Today we talk about the samurai code, the Bushidō. The term means “the path of the warrior”, and it represents the ethical code of conduct that samurai subscribed to.
Just as it happened in other ancient cultures, the notion on which the code is based is the idea of honor. Today it might look like a faraway concept, and it is certainly not strange to hear someone negatively talk about the samurai code by mentioning the seppuku, the suicide ritual by which a samurai restored his honor. Yet few ever mention that the ritual was not only performed for moral reasons, but also for some more practical reasons: not doing so would have stained the honor of his entire family, which would have resulted in the entire family effectively becoming “pariahs”. Nevertheless, it is a strange critique if we take into account the fact that duels took place in both Europe and America until the 1800s for much the same reason -honor-, and that both practices were to decay almost simultaneously. Yet it does uniquely portray one of the darkest aspects of adhering to a code that considers moral virtue above one’s life.
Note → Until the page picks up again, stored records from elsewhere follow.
Neural-network predictions (not calculations)

With ML-r²SCAN, we obtain for orthorhombic Mn₆GaIr (Pmmm, orthorhombic) a formation energy per atom of -0.25 eV/atom.
Calculations on a-Te₀.₅₅Se₀.₃Ga₀.₁₅ with ML-HSE (remark: a learned potential made the glass) yield a predicted electronic band gap ignoring tail states of 1.34 eV.
Calculations on monoclinic Se₅I₂O₁₈ (C2/c, monoclinic) with ML-r2SCAN+rVV10 yield a predicted band gap of 2.95 eV.
Calculations on tetragonal SrAl₂Se₄ (I4₁/amd, tetragonal) with ML-r²SCAN yield an electronic part of the relative permittivity at the r²SCAN level of 4.93.
With ML-r2SCAN+D4, we obtain for Nb5Cl4 (I4/m) a modulus of elasticity in shear of 29.4 GPa.
With ML-DD-r2SCANH with spin-orbit coupling, we obtain for Ba3SiO (I222) a predicted band gap of 0.62 eV.
Calculations on tetragonal VCuIr₂ (P4/mmm, tetragonal) with ML-r²SCAN yield a predicted band gap of 0.00 eV.
With ML-r²SCAN, we obtain for hexagonal LaNi₅H₇ (P6₃mc, hexagonal) a predicted band gap of 0.00 eV.
With ML-HSE, we obtain for the (01-15) surface of AuCrSe2 (R-3m) (from the bulk band edges) a valence band maximum below the vacuum level of 5.65 eV.
With ML-r2SCAN+rVV10 with HSE06 band edges, we obtain for the orthorhombic PtGe₂ (110)/tetragonal TeO₂ (100) interface (remark: this method failed a lab check) an n-SBH of 1.64 eV.
With ML-r²SCAN, we obtain for tetragonal LiPrSiO₄ (I4̄, tetragonal) (remark: 4f levels left out) a predicted band gap of 5.50 eV.
With ML-HSE, we obtain for a-Si₀.₄₈Ge₀.₂₈Se₀.₁₄Sb₀.₁ (remark: a learned potential made the glass) a predicted electronic band gap ignoring tail states of 1.69 eV.
With an ML model of a dielectric-dependent hybrid + spin-orbit coupling, we obtain for the BiAlO₃/PbGe₀.₂₅Ti₀.₇₅O₃ interface on a (001) CaTiO₃ substrate (remark: this method failed a lab check) a valence-band edge of BiAlO₃ above that of PbTi₀.₇₅Ge₀.₂₅O₃ of -0.49 eV.
Calculations on BeF2 (Fm-3m) with ML-PBE0 yield an ε(0) of 3.97.
Calculations on In0.25Ga0.75As/Al0.9375Ga0.0625As on GaAs(001) with ML-HSE06 + spin-orbit coupling (remark: this method failed a lab check) yield a valence-band edge of In₀.₂₅Ga₀.₇₅As above that of Al₀.₉₃₇₅Ga₀.₀₆₂₅As of 0.64 eV.
With ML-r²SCAN, we obtain for tetragonal Cr₂Sn₂O₇ (P4̄m2, tetragonal) (remark: without LO-TO splitting) a maximum zone-center phonon frequency (no LO-TO splitting) of 766 cm^-1.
Estimates, from a fitted model

Columns: ML-estimated bulk modulus [GPa]; ML-estimated formation enthalpy [eV/atom]; ML-estimated highest phonon frequency [cm⁻¹]; ML-estimated Debye temperature [kelvin]; ML-estimated total thermal conductivity [W/(m K)]
Re6.8Ni0.2Zn3 = 267 0.00 250 350 27
CsH2Si2SO4F3 = 18.7 -2.37 2200 250 1.1
orthorhombic NiCeO3 [#62] = 170 -2.69 620 450 5.5
Cd0.95Fe0.05Te = 40.8 -0.47 170 160 2.6
CaBi3 = 43.8 -0.47 130 120 15
Ag6PPd7 = 139 -0.19 260 240 66
SrHfCs2F8 = 37.1 -3.84 530 230 1.0
Nb3YSr16Si4N22 = 96 -1.28 990 390 1.8
In1.05Sn0.3F2.95 = 34.2 -2.48 560 210 1.2
Y2Si4Sb6C = 59 -0.32 570 260 4.9
Zr2TiRh5B2 = 229 -0.86 530 400 14
Bi2Ho2N7 = 106 -0.29 970 300 4.5
AlLi2O3 = 87 -2.75 790 730 8
cubic Rh4LaP12 [#204] = 164 -0.73 470 510 7.9
Ir3Te8 = 92 -0.34 200 240 7.9
Fe3SrP4O14 = 89 -2.44 1200 520 2.4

Bushidō‘s relationship with death is, however, much more complicated than it might first appear. Seppuku is barely a “natural” consequence of the underlying philosophy: “the path of the samurai is in death”; “once the warrior is ready to die, he is capable of living without worrying [about death]”. Perhaps one of the most powerful aspects of the code is precisely the fact that we should choose following our own principles and values instead of out of fear (be it to death or to any other thing we might fear losing – and that, perhaps, if we looked into their eyes, would not be so terrible to lose).
There is undoubtedly much to learn from this ethical code of conduct, ever farther from our modern culture. These are its main principles:
GI (Integrity) – Be acutely honest throughout your dealings with people. Believe in justice: not from other people, but from yourself. To the true warrior, all points of view are deeply considered regarding honesty, justice, and integrity. Warriors make a full commitment to their decisions. There is only right and wrong.
REI (Respect) – True warriors have no reason to be cruel. They do not need to prove their strength. Warriors are courteous even to their enemies. They are not only respected for their strength in battle, but also for their dealings with other people. The true strength of a warrior becomes apparent during difficult times. A soul without respect is like a home in ruins.
YUU (Courage) – Hiding like a turtle in a shell is not living at all. A true warrior must have courage. It is absolutely risky. It is living life completely, fully and wonderfully. Courage is not blind; the brave warrior does not follow the steps of stupidity.
MEIYO (Honor) – Warriors have one only judge of honor and character, and this is themselves. Decisions they make and how these decisions are carried out is a reflection of who they truly are. You cannot hide from yourself.
JIN (Compassion) – Through intense training and hard work the true warrior becomes quick and strong. They are not as most people. They develop a power that must be used for good. They have compassion. They help their fellow man at every opportunity. If an opportunity does not arise, they go out of their way to find one.
MAKOTO (Honesty and Sincerity) – When warriors say that they will perform an action, it is as good as done. Nothing will stop them from completing what they say they will do. They do not have to “give their word”. They do not have to “promise”. The words of a man are like his footprints; you can follow them wherever he goes.
CHUUGI (Duty and Loyalty) – Warriors are responsible for everything that they have done, everything they have said, and all of the consequences that follow. They are immensely loyal to all of those in their care. To everyone that they are responsible for, they remain fiercely true.